**READING TEXT**
Latency refers to a short period of delay (usually measured in milliseconds) between when an audio signal enters a system, and when it emerges. Potential contributors to latency in an audio system include analog-to-digital conversion, buffering, digital signal processing, transmission time, digital-to-analog conversion, and the speed of sound in the transmission medium.
Latency can be a critical performance metric in professional audio including sound reinforcement systems, foldback systems (especially those using in-ear monitors) live radio and television. Excessive audio latency has the potential to degrade call quality in telecommunications applications. Low latency audio in computers is important for interactivity.
In all systems, latency can be said to consist of three elements: codec delay, playout delay and network delay.
Latency in telephone calls is sometimes referred to as mouth-to-ear delay; the telecommunications industry also uses the term quality of experience (QoE). Voice quality is measured according to the ITU model; measurable quality of a call degrades rapidly where the mouth-to-ear delay latency exceeds 200 milliseconds. The mean opinion score (MOS) is also comparable in a near-linear fashion with the ITU's quality scale - defined in standards G.107, [1] : 800 G.108 [2] and G.109 [3] - with a quality factor R ranging from 0 to 100. An MOS of 4 ('Good') would have an R score of 80 or above; to achieve 100R requires an MOS exceeding 4.5.
The ITU and 3GPP groups end-user services into classes based on latency sensitivity: [4]
Very sensitive to delayLess sensitive to delay | |||||
---|---|---|---|---|---|
Classes |
|
|
|
| |
Services | Conversational video/voice, realtime video | Voice messaging | Streaming video and voice | Fax | |
Realtime data | Transactional data | Non realtime data | Background data |
Similarly, the G.114 recommendation regarding mouth-to-ear delay indicates that most users are "very satisfied" as long as latency does not exceed 200 ms, with an according R of 90+. Codec choice also plays an important role; the highest quality (and highest bandwidth) codecs like G.711 are usually configured to incur the least encode-decode latency, so on a network with sufficient throughput sub-100 ms latencies can be achieved. G.711 at a bitrate of 64 kbit/s is the encoding method predominantly used on the public switched telephone network.
The AMR narrowband codec, used in GSM and UMTS networks, introduces latency in the encode and decode processes.

**TASKS**
1. Using the audio latency text, explain in one or two sentences why sub-100 ms latencies can be achieved with codecs like G.711 on a network with sufficient throughput.
2. According to the audio latency text, of which three elements can latency be said to consist in all systems?

**ENTRIES SUPPLIED**
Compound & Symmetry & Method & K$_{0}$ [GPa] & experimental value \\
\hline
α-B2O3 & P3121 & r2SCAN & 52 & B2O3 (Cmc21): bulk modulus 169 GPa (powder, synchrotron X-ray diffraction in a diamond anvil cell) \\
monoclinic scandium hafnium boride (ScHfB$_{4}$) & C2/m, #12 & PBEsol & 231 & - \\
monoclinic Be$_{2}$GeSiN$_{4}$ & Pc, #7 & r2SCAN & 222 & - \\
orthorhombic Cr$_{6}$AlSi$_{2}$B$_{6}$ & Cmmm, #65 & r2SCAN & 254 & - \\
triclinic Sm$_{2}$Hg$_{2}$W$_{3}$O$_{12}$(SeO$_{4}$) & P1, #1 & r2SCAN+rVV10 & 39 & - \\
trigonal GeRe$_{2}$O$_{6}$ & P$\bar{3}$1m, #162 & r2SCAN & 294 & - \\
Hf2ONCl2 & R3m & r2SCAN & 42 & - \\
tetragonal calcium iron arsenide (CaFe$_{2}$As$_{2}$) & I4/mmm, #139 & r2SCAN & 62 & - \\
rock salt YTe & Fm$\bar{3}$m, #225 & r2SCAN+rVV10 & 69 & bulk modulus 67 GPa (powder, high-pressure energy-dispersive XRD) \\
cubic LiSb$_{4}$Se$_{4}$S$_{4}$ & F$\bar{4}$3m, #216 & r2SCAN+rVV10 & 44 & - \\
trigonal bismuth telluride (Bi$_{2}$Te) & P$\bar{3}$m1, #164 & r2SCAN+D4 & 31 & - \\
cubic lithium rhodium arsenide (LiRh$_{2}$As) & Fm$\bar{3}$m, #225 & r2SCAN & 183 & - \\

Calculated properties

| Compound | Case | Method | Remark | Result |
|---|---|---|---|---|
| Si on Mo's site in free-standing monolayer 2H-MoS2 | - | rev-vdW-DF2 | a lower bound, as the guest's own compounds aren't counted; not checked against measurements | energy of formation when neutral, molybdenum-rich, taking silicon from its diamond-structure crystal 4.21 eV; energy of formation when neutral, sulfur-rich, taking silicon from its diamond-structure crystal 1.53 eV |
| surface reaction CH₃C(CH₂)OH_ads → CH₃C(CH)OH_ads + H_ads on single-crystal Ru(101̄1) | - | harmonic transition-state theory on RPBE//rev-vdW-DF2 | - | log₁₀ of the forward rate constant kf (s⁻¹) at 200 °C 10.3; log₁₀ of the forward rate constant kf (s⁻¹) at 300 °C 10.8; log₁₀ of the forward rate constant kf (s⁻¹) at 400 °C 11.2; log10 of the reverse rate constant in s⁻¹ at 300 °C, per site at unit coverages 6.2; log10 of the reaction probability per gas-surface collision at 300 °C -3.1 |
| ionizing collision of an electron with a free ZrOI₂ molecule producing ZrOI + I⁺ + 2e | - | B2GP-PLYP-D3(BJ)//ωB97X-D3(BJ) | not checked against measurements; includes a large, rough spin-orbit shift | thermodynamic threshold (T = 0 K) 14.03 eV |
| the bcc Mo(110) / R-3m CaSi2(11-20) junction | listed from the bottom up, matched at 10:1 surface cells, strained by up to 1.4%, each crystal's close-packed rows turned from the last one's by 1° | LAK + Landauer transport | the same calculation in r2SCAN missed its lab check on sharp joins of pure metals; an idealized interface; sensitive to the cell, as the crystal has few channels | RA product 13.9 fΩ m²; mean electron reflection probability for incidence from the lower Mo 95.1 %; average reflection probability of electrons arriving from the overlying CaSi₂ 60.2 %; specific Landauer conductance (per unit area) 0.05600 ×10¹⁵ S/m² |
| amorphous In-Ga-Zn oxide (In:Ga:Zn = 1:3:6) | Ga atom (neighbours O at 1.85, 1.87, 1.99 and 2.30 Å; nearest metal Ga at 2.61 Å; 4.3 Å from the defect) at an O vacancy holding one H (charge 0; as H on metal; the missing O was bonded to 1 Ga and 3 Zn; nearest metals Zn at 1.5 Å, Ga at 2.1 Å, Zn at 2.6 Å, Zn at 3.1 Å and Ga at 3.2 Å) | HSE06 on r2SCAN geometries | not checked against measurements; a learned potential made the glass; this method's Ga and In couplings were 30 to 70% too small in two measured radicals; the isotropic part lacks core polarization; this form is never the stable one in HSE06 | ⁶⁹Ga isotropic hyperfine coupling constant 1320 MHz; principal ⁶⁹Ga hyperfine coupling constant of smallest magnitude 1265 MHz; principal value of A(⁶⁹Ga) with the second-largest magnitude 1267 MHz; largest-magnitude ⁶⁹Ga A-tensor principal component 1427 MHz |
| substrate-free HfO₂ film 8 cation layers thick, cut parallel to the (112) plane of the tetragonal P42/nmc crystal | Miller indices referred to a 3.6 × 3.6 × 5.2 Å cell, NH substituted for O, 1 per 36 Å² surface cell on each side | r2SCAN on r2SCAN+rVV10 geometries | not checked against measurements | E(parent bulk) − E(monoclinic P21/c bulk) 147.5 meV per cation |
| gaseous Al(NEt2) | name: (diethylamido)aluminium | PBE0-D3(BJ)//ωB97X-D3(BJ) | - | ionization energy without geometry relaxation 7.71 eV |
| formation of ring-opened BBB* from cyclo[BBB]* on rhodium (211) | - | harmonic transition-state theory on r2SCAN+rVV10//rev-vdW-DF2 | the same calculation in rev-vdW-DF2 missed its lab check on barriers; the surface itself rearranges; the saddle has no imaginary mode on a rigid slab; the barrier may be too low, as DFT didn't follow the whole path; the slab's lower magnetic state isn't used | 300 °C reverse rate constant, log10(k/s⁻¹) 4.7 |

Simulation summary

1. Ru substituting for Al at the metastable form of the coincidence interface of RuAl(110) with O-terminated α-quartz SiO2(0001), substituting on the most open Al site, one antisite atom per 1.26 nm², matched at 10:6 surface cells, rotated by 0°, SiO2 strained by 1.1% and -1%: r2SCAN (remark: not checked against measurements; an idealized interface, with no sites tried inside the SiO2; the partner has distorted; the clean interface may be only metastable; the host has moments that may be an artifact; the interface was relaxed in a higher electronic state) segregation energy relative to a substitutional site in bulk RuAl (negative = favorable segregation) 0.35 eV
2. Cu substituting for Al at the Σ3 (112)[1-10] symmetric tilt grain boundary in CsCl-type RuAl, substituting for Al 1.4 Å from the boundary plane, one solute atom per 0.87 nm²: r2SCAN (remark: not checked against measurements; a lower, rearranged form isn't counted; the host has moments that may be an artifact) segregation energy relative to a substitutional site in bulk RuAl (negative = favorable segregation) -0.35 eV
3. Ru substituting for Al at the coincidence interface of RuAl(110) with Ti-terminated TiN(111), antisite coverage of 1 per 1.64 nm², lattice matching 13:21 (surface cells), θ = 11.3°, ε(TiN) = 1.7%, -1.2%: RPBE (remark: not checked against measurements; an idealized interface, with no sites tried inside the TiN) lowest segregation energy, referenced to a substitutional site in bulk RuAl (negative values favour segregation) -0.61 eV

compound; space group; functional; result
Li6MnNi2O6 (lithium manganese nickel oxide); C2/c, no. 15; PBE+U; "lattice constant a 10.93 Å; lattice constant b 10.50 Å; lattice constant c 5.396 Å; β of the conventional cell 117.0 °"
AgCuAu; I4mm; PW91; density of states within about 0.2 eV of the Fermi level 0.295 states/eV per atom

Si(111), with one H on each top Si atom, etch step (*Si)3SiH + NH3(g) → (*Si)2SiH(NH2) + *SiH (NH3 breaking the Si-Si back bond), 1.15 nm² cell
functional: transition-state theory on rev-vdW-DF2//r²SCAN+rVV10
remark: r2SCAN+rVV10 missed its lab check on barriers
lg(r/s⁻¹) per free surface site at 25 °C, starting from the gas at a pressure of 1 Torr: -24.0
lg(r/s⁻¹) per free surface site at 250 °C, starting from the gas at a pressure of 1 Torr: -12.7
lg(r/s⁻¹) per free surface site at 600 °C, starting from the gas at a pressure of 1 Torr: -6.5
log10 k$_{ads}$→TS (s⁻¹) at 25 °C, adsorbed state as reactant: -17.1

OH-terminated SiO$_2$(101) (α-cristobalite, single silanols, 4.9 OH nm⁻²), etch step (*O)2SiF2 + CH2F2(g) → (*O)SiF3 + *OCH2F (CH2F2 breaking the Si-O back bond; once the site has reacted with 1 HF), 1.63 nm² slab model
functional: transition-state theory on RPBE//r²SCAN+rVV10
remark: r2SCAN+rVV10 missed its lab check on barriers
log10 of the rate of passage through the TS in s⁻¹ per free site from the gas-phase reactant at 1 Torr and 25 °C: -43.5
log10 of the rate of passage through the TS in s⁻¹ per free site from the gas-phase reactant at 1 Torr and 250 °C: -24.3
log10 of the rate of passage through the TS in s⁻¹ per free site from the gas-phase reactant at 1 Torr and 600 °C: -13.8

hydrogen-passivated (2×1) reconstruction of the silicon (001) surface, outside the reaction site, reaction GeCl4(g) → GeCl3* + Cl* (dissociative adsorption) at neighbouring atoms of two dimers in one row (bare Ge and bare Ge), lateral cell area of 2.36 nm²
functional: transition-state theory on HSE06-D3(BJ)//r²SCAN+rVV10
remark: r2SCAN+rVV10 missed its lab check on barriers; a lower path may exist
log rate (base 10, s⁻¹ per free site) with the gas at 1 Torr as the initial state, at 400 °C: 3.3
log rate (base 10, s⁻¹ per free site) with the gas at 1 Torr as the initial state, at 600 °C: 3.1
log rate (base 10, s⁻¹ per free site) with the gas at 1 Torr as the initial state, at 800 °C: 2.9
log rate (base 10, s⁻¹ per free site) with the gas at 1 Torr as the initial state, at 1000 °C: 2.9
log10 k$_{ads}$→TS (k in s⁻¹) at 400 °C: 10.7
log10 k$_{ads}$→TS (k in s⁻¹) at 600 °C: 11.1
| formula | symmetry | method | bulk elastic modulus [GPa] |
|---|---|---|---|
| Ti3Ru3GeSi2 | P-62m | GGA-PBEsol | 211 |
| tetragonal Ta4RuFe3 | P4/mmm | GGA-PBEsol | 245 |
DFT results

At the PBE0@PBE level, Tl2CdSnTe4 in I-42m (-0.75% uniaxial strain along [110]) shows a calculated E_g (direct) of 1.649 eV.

**SOLUTION SET**
1. The highest quality (and highest bandwidth) codecs like G.711 are usually configured to incur the least encode-decode latency, so sub-100 ms latencies can be achieved when the network has sufficient throughput.

2. Codec delay, playout delay and network delay.